== Aim of the exercise ==
Output only the lines of the entries that follow, starting at the one with "longitudinal stress in" and running down to the one with "shear stress: 1.642 GPa", both included and unchanged.

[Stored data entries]
- - -

DFT results

When Ru incorporated on the Ti sublattice (Ru_Ti) in β-TiAl₂O₅ (substituted fraction x = 1/6) is calculated with DFT-r2SCAN, the net spin moment of the cell is 2 μB and the largest spin moment on one atom is 1.239 μB.
We ran HSE06+D3(BJ) on a 2D form of ordered AgBr₀.₅Cl₁.₅ (Pm) (5 ML) and found that its theoretical band gap is 0.00 eV.
We ran SCAN+rVV10 on CsPSSe2 (Immm) and found that its mean electron effective mass is 1.06 electron masses.
When a neutral H interstitial in GaBP2 (P-4m2) (32-atom cell) is calculated with DFT-r2SCAN, the largest shift of a host atom is 0.630 Å.
When InZn₃(010) (Cmcm) (film thickness 12.6 Å) is calculated with DFT-HSE06, the theoretical band gap is 0.00 eV.
We ran DFT-r2SCAN on Sn₂Ir₂Ca(110) (P4/nmm) (film thickness 6.5 Å) and found that its work function is 3.84 eV.
When RuCoSrGe₂ (I4̄m2) is calculated with DFT-PBEsol, the bulk modulus is 91 GPa.
When Al substituting for Ge (9-fold site) in Ca5Ge3 (I4/mcm) (1 in 12) is calculated with r²SCAN+SOC, the density of states within about 0.4 eV of the Fermi level is 0.406 states/eV per atom.
When S incorporated on the Se sublattice (S_Se) (site 2 of 3) in a sheet of Nb₂CuSe₆ (substituted fraction x = 1/18) is calculated with DFT-HSE06, the density of states within about 0.4 eV of the Fermi level is 0.291 states/eV per atom.
When IrV₂Ti(110) (Ama2) (film thickness 5.9 Å) is calculated with r²SCAN+SOC, the theoretical band gap is 0.00 eV.
When BaAu3Si (I4mm) is calculated with DFT-r2SCAN, the density of states within about 0.4 eV of the Fermi level is 0.398 states/eV per atom.
We ran DFT-r2SCAN on Cr₂W₃(001) (P4/mmm) (film thickness 7.6 Å) and found that its surface energy is 4.26 J/m².
When Pt incorporated on the Cu sublattice (Pt_Cu) in GaCu₂Ni₃ (P3̄m1) (substituted fraction x = 1/12) is calculated with PBEsol+DMFT, the largest lasting moment of a d shell in the paramagnet is 0.105 μB and the largest instantaneous moment of a d shell is 0.996 μB.
We ran DFT-HSE06 on a neutral vacant Ge site (Va_Ge) in InSc₄GeC₂ (P6̄m2) (32-atom supercell, referenced to the pure elements) (remark: doubtful: it includes the strain energy of another functional's geometry) and found that its formation energy is 1.46 eV.
When Ca₄GeTe₂S₃ (C2) is calculated with DFT-PBEsol, the onset of strong absorption (10 per μm) is 2.598 eV, the reflectance at 589 nm is 29.18 %, the refractive index at 589 nm is 3.349, the extinction coefficient at 589 nm is 0.047, the refractive index at 193 nm is 1.641 and the extinction coefficient at 193 nm is 1.926.
We ran DFT-r2SCAN on Zn₂IrMg(100) (I4̄m2) (film thickness 3.8 Å) and found that its mean distance to the nearest neighbour is 2.537 Å, its distance between the film's outermost nuclei is 3.148 Å and its shortest distance between two atoms is 2.438 Å.
We ran HSE12s on Zn₃NiY(010) (P2₁/m) (film thickness 8.0 Å) (remark: doubtful: it includes the strain energy of another functional's geometry) and found that its surface energy is 1.22 J/m².
When a neutral Co-on-Si antisite (site 2 of 3) in Ca2CoPt3Si4 (P-4m2) (30-atom cell) is calculated with DFT-r2SCAN, the mean outward shift of the defect site's first shell of neighbours is 0.083 Å and the largest shift of a host atom is 0.111 Å.
When Cu incorporated on the Pd sublattice (Cu_Pd) (next to 8 Pd and 4 Sc) in Pd₆HfSc (P4/mmm) (substituted fraction x = 1/24) is calculated with DFT-HSE06 (remark: doubtful), the density of states within about 0.4 eV of the Fermi level is 0.131 states/eV per atom.
When Cd incorporated on the Pd sublattice (Cd_Pd) (site 4 of 4) in Pd₉Mn₂Zr (P4/mmm) (substituted fraction x = 1/18) is calculated with DFT-r2SCAN (remark: doubtful: it includes the strain energy of another functional's geometry), the substitution energy is -0.01 eV.
We ran DD-r²SCANH on Se incorporated on the Si sublattice (Se_Si) in reidite (ZrSiO₄) (substituted fraction x = 1/4) and found that its theoretical widest gap near the Fermi level is 5.168 eV and its theoretical gap between filled and empty levels is 5.168 eV. In the lab, undoped ZrSiO4 (amorphous) shows a band gap of 6.0 eV.
We ran HLE16 on Cd incorporated on the Tl sublattice (Cd_Tl) in TlCsCl₂ (R3m) (Cd doping level: 25%) and found that its theoretical widest gap near the Fermi level is 2.304 eV and its theoretical gap between filled and empty levels is 1.750 eV.
When ordered Ta₀.₅Nb₀.₅W(110) (Fm3̄m) (film thickness 9.1 Å) is calculated with DFT-PBEsol, the work function is 4.78 eV.
We ran DFT-r2SCAN on a neutral Mo vacancy in TaW2Mo (F-43m) (32-atom cell, from the pure elements) and found that its formation energy is 3.94 eV.
When the (001) surface of Ti5CN4 (I4/mmm) (10.6 Å film) is calculated with DFT-HSE06 (remark: doubtful: it includes the strain energy of another functional's geometry), the surface energy is 1.54 J/m².
When Zn₂Hg₂SeTe₃(112̄0) (P3m1) (film thickness 6.6 Å) is calculated with DFT-PBEsol, the ionization potential is 5.42 eV.
We ran DFT-HSE06 on Rh₄YGe₂(001) (P4₂/mnm) (film thickness 3.8 Å) (remark: doubtful: it includes the strain energy of another functional's geometry) and found that its surface energy is 1.86 J/m².
When a neutral Ca-on-Au antisite (Ca_Au) in Au₃Mg₂Ca₃ (P3̄1m) (supercell of 48 atoms) is calculated with HISS, the density of states within about 0.4 eV of the Fermi level is 0.432 states/eV per atom.
We ran DFT-HSE06 on RbSb(001) (P2₁2₁2₁) (film thickness 6.4 Å) and found that its theoretical band gap is 1.33 eV. When bulk RbSb (P212121) is measured, the band gap is 0.88 eV.
We ran DFT-HSE06 on the (100) surface of Zr2AgAl2 (P4/mbm) (9.9 Å film) and found that its density of states within about 0.2 eV of the Fermi level is 0.493 states/eV per atom.
When SiGe₂N₄(010) (P2₁/m) (film thickness 6.0 Å) is calculated with HSE06@PBE, the electron affinity is 4.33 eV.
When a neutral S-on-P antisite in NiPS (Pca21) (24-atom cell, from the pure elements) is calculated with DFT-HSE06 (remark: doubtful: it includes the strain energy of another functional's geometry), the formation energy is 0.56 eV.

Simulation summary

compound	symmetry	case	functional	remark	result	experiment
CP₃S₄Y₈	R3̄m, rhombohedral	sulfur-site chlorine (Cl_S) (site 1 of 2), 1 out of 8	r²SCAN	-	lattice constant a 7.849 Å; lattice constant c 19.33 Å; mean distance from the doped site to its 6 nearest neighbours 3.082 Å; change in volume per atom 0.543 %	-
AsBiSc₄Se₂	P2/m, monoclinic	selenium-site phosphorus (P_Se) (site 2 of 2), 1 out of 8	r²SCAN	-	lattice constant a 6.841 Å; lattice constant b 3.940 Å; lattice constant c 6.909 Å; mean distance from the doped site to its 6 nearest neighbours 2.608 Å; change in volume per atom -0.552 %	-
AlGe₃La₂Pt₄	P4̄m2, tetragonal	-	r²SCAN	-	lattice constant a 4.359 Å; lattice constant c 10.22 Å	-
Hf₂IrTa	P4/mmm, tetragonal	-	r²SCAN	-	lattice constant a 3.265 Å; lattice constant c 6.956 Å	-
Ni₅Rh₆	P1̄, triclinic	-	GGA-PBEsol	-	lattice constant a 4.471 Å; lattice constant b 5.749 Å; lattice constant c 5.762 Å; density 11.28 g/cm³; mean distance to the nearest neighbour 2.541 Å; mean distance from Rh to its 12 nearest neighbours 2.588 Å	-
Ag₂BeGeSe₄	I4̄, tetragonal	selenium-site bromine (Br_Se), 1 out of 16	HSE	-	lattice constant a 5.940 Å; lattice constant c 10.68 Å; mean distance from the doped site to its 4 nearest neighbours 2.735 Å; change in volume per atom 1.822 %	-
CoFePtNi	P2/m	-	GGA-PBEsol	-	lattice constant a 4.436 Å; lattice constant b 2.598 Å; lattice constant c 4.458 Å; density 12.70 g/cm³; mean distance to the nearest neighbour 2.541 Å; mean distance from Pt to its 12 nearest neighbours 2.573 Å	-
AgAuMn	I4mm, tetragonal	-	GGA-PBEsol	-	lattice constant a 3.324 Å; lattice constant c 8.664 Å; density 12.48 g/cm³; mean distance to the nearest neighbour 2.728 Å; shortest distance between two atoms 2.713 Å	-
Mg2Pt6B	Fm-3m	-	r²SCAN	-	lattice constant a 8.082 Å	-
Zr2TiS3Se3	-	Sn substituting for Zr (next to 3 S and 3 Se) in a sheet, 1 in 6	r²SCAN	-	lattice constant a 3.684 Å; lattice constant b 19.09 Å; height between the outermost atoms 3.277 Å; mean distance from the doped site to its 6 nearest neighbours 2.638 Å; change in area per atom 0.366 %	-
Co₈V₅	R3̄m, rhombohedral	-	GGA-PBEsol	-	lattice constant a 4.585 Å; lattice constant c 24.00 Å; density 8.281 g/cm³; mean distance to the nearest neighbour 2.340 Å; shortest distance between two atoms 2.234 Å	-
Sc3Si2	P4/mbm	Al substituting for Si, 1 in 12	r²SCAN	-	lattice constant a 7.053 Å; lattice constant c 3.931 Å; mean distance from the doped site to its nearest neighbour 2.449 Å; change in volume per atom 0.843 %	-
double perovskite CuIrO₆Sr₂	-	copper-site cadmium (Cd_Cu), 1 out of 5	r²SCAN	not the ground state	lattice constant a 5.437 Å; lattice constant c 8.461 Å; mean distance from the doped site to its 4 nearest neighbours 2.144 Å; change in volume per atom 2.305 %	-
rocksalt GaN	Fm3̄m, cubic	gallium-site boron (B_Ga), 1 out of 27	r²SCAN	-	lattice constant a 4.224 Å; mean distance from the doped site to its 6 nearest neighbours 1.972 Å; change in volume per atom 0.508 %	-
SnTi₂	P6₃/mmc, hexagonal	-	r²SCAN	-	lattice constant a 4.735 Å; lattice constant c 5.620 Å; density 6.527 g/cm³; mean distance to the nearest neighbour 2.759 Å; shortest distance between two atoms 2.734 Å	a = 4.65 Å (hP6)
MgO	Fm3̄m, cubic	magnesium-site hafnium (Hf_Mg), 1 out of 27	r²SCAN	-	lattice constant a 4.231 Å; mean distance from the doped site to its 6 nearest neighbours 2.221 Å; change in volume per atom 1.923 %	-
YCo2AlC	Cmcm	-	r²SCAN	-	lattice constant a 3.809 Å; lattice constant b 10.54 Å; lattice constant c 6.774 Å; density 6.005 g/cm³; mean distance to the nearest neighbour 2.043 Å; shortest distance between two atoms 1.734 Å	-
Al₂CaSi₂	P6₃/mmc, hexagonal	-	r²SCAN	-	lattice constant a 4.144 Å; lattice constant c 14.20 Å	-
CuIn₅Ni₆	P6̄m2, hexagonal	indium-site zinc (Zn_In) (site 2 of 4), 1 out of 15	r²SCAN	-	lattice constant a 5.152 Å; lattice constant c 8.439 Å; mean distance from the doped site to its 6 nearest neighbours 2.544 Å; change in volume per atom -1.115 %	-
MoSiV₂	P4₂/mmc, tetragonal	-	r²SCAN	-	lattice constant a 4.710 Å; lattice constant c 4.839 Å	-
Co₂Ge₃	-	(010)-cut slab, approximately 10 Å thick	GGA-PBEsol	-	lattice constant a 6.602 Å; lattice constant b 8.870 Å; mean distance to the nearest neighbour 2.252 Å; height between the outermost atoms 7.839 Å	-
AlSc₂Y	P4/mmm, tetragonal	-	r²SCAN	-	lattice constant a 4.544 Å; lattice constant c 4.570 Å	-
ordered Hg₀.₇₅Zn₀.₂₅Te	R3m, rhombohedral	zinc-site vanadium, 1 out of 4	r²SCAN	-	lattice constant a 4.582 Å; lattice constant c 44.72 Å; mean distance from the doped site to its 4 nearest neighbours 2.738 Å; change in volume per atom 0.413 %	-
Nb₅PtRu₆	C2/m, monoclinic	niobium-site zirconium (Zr_Nb) (site 3 of 3), 1 out of 10	r²SCAN	-	lattice constant a 8.042 Å; lattice constant b 12.86 Å; lattice constant c 4.317 Å; mean distance from the doped site to its 8 nearest neighbours 2.741 Å; change in volume per atom 0.729 %	-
## GeSeTe (P3m1, No. 156)
DFT-LDA results
density of states within about 0.2 eV of the Fermi energy: 0.564 states/eV per atom
average vF: 9.452 10⁵ m/s

## YNiGeSi (Cmcm)
r2SCAN+rVV10 results
density of states within about 0.2 eV of the Fermi energy: 0.339 states/eV per atom

## La2AlSi (Amm2), -3% biaxial strain in the (010) plane
optB88-vdW results
density of states within about 0.2 eV of the Fermi energy: 0.732 states/eV per atom
total energy per atom referenced to zero strain: 16.04 meV/atom
avg. in-plane stress (+ = tension): -3.222 GPa

## ordered Ta0.5Nb1.5PtSi2 (Cm, No. 8), lattice parameters set to TaNb3Ni2Si4 values
GAM results
density of states within about 0.2 eV of the Fermi energy: 0.287 states/eV per atom

## titanium vanadium carbide (Ti2V2C3) (R3m, No. 160), +2% (0001) biaxial strain, out-of-plane dimension fixed
DFT (r2SCAN) results
density of states within about 0.2 eV of the Fermi energy: 0.446 states/eV per atom
total energy per atom referenced to zero strain: 13.10 meV/atom
avg. in-plane stress (+ = tension): 9.776 GPa

## Mn7Os intermetallic (I4/mmm, No. 139)
DFT (r2SCAN) results
density of states within about 0.2 eV of the Fermi energy: 0.914 states/eV per atom
spin polarisation of the electronic states near the Fermi level: -12.62 %
largest single-site spin moment (m_max): 2.978 Bohr magnetons

## PbSiP2 (P3m1), -3% biaxial strain in the (0001) plane
optB88-vdW results
density of states within about 0.2 eV of the Fermi energy: 0.094 states/eV per atom
total energy per atom referenced to zero strain: 19.75 meV/atom
avg. in-plane stress (+ = tension): -4.008 GPa

## magnesium cobalt gallium carbide (MgCo6GaC2) (Fm-3m, No. 225), +3% axial strain in the [111] direction
DFT (PBEsol) results
density of states within about 0.2 eV of the Fermi energy: 0.742 states/eV per atom
spin polarisation of the electronic states near the Fermi level: -28.89 %
largest single-site spin moment (m_max): 0.174 Bohr magnetons
total energy per atom referenced to zero strain: 7.111 meV/atom
longitudinal stress in uniaxial tension (+) or compression (−): 7.415 GPa

## L10 FeNi (P4/mmm, No. 123), shear strain of +1.12% between the [001] and [100] directions
DFT (PBEsol) results
density of states within about 0.2 eV of the Fermi energy: 0.645 states/eV per atom
average vF: 4.531 10⁵ m/s
spin polarisation of the electronic states near the Fermi level: -31.05 %
largest single-site spin moment (m_max): 2.533 Bohr magnetons
total energy per atom referenced to zero strain: 0.621 meV/atom
shear stress: 1.642 GPa
experiment: unstrained FeNi (alloy, Fm-3m): ordered moment = 2.6 μB (for Fe, neutron diffuse scattering)

## calcium gold arsenide (CaAu4As2) (R-3m, No. 166), lattice parameters set to CaAu4Sb2 values
SOGGA results
density of states within about 0.2 eV of the Fermi energy: 0.239 states/eV per atom

## dysprosium copper oxide (Dy2CuO4) (I4/mmm, No. 139)
DFT (r2SCAN) results
density of states within about 0.2 eV of the Fermi energy: 0.511 states/eV per atom
spin polarisation of the electronic states near the Fermi level: -83.89 %
largest single-site spin moment (m_max): 4.876 Bohr magnetons

## LaZr2Pb intermetallic (Cmcm, No. 63), lattice parameters set to LaZr2Sn values
DFT (PBEsol) results
density of states within about 0.2 eV of the Fermi energy: 1.171 states/eV per atom
arithmetic mean of the Voigt and Reuss shear moduli: 20.87 GPa
E_VRH: 56.93 GPa
ν_VRH: 0.364
aggregate compressional wave velocity VP: 3.443 km/s
shear sound speed (polycrystalline): 1.591 km/s

## L12 Pt3Ti
hybrid DFT (HSE06) results
remark: doubtful
density of states within about 0.2 eV of the Fermi energy: 0.215 states/eV per atom

## ClI (P2_1/c, No. 14)
optB88-vdW results
density of states within about 0.2 eV of the Fermi energy: 0.538 states/eV per atom

## bismuth dioxide (I4_1/amd, No. 141)
hybrid DFT (HSE06) results
density of states within about 0.2 eV of the Fermi energy: 0.163 states/eV per atom

## Pt6CdAl intermetallic (P4/mmm, No. 123), lattice parameters set to Pt6InAl values
DFT (r2SCAN) results
density of states within about 0.2 eV of the Fermi energy: 0.778 states/eV per atom
arithmetic mean of the Voigt and Reuss shear moduli: 68.60 GPa
E_VRH: 186.6 GPa
second-order elastic constant C11: 277.7 GPa
second-order elastic constant C12: 201.7 GPa
second-order elastic constant C13: 189.2 GPa

## gold gallium antimonide (Au4Ga3Sb) (I4/mmm, No. 139), lattice parameters set to Au4Sn3Sb values
BEEF-vdW results
density of states within about 0.2 eV of the Fermi energy: 0.426 states/eV per atom

## CaAuBi intermetallic (P4/nmm, No. 129)
LAK results
density of states within about 0.2 eV of the Fermi energy: 0.214 states/eV per atom

## magnesium lutetium telluride (Mg3LuTe4) (Cmmm, No. 65)
hybrid DFT (HSE06) results
density of states within about 0.2 eV of the Fermi energy: 0.286 states/eV per atom

## titanium molybdenum tantalum selenide (TiMoTaSe6) (P3m1, No. 156)
optB88-vdW results
density of states within about 0.2 eV of the Fermi energy: 0.459 states/eV per atom

## 1T-tantalum disulfide, -2.25% axial strain along [11-20] at fixed cross-section
HSE06+D3(BJ) results
density of states within about 0.2 eV of the Fermi energy: 0.372 states/eV per atom
average vF: 6.940 10⁵ m/s

## SeTe (C2/m, No. 12), (001) in-plane biaxial strain of +2%
DFT-LDA results
density of states within about 0.2 eV of the Fermi energy: 0.341 states/eV per atom
average vF: 7.409 10⁵ m/s

## Pt2Sn3 (P21/m), +3% biaxial strain in the (010) plane
hybrid DFT (HSE06) results
density of states within about 0.2 eV of the Fermi energy: 0.275 states/eV per atom

## zirconium monosulfide (P6_3/mmc, No. 194)
DFT (r2SCAN) results
density of states within about 0.2 eV of the Fermi energy: 0.384 states/eV per atom
average vF: 4.033 10⁵ m/s
energy relative to the P4/nmm phase: -89.86 meV/atom

## tantalum phosphide (Fm-3m, No. 225)
optB88-vdW results
density of states within about 0.2 eV of the Fermi energy: 0.701 states/eV per atom
average vF: 7.285 10⁵ m/s

## Rh5Ni2 (I4/mmm), at 2 GPa
DFT (PBEsol) results
density of states within about 0.2 eV of the Fermi energy: 1.554 states/eV per atom
spin polarisation of the electronic states near the Fermi level: -9.29 %
largest single-site spin moment (m_max): 0.271 Bohr magnetons

## Mg5Sn2 intermetallic (C2/m, No. 12)
DFT (PBEsol) results
remark: doubtful
density of states within about 0.2 eV of the Fermi energy: 0.406 states/eV per atom

## Fe5Co2Ni (Cmm2), +2% uniaxial strain along [100]
DFT-LDA results
density of states within about 0.2 eV of the Fermi energy: 1.242 states/eV per atom
spin polarisation of the electronic states near the Fermi level: -30.23 %
largest single-site spin moment (m_max): 2.362 Bohr magnetons

## Hf5AlRh4 intermetallic (P4/mmm, No. 123), under 3 GPa
DFT (r2SCAN) results
density of states within about 0.2 eV of the Fermi energy: 0.741 states/eV per atom

## manganese boride (Mn3B4) (Immm, No. 71)
r2SCAN-L results
density of states within about 0.2 eV of the Fermi energy: 0.467 states/eV per atom
spin polarisation of the electronic states near the Fermi level: 10.08 %
largest single-site spin moment (m_max): 2.057 Bohr magnetons
experiment: ordered moment = 0.44 μB (powder, for Mn, Mn at 4(g) site, neutron diffraction)

## rhodium telluride (Rh3Te4) (C2/m, No. 12), lattice parameters set to Ti3Te4 values
DFT (r2SCAN) results
density of states within about 0.2 eV of the Fermi energy: 0.361 states/eV per atom

## lutetium gold silicide (LuAuSi) (P-6m2, No. 187), +2.25% axial strain along [0001] at fixed cross-section
DFT (r2SCAN) results
density of states within about 0.2 eV of the Fermi energy: 0.293 states/eV per atom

- - -

== Task result ==
longitudinal stress in uniaxial tension (+) or compression (−): 7.415 GPa

## L10 FeNi (P4/mmm, No. 123), shear strain of +1.12% between the [001] and [100] directions
DFT (PBEsol) results
density of states within about 0.2 eV of the Fermi energy: 0.645 states/eV per atom
average vF: 4.531 10⁵ m/s
spin polarisation of the electronic states near the Fermi level: -31.05 %
largest single-site spin moment (m_max): 2.533 Bohr magnetons
total energy per atom referenced to zero strain: 0.621 meV/atom
shear stress: 1.642 GPa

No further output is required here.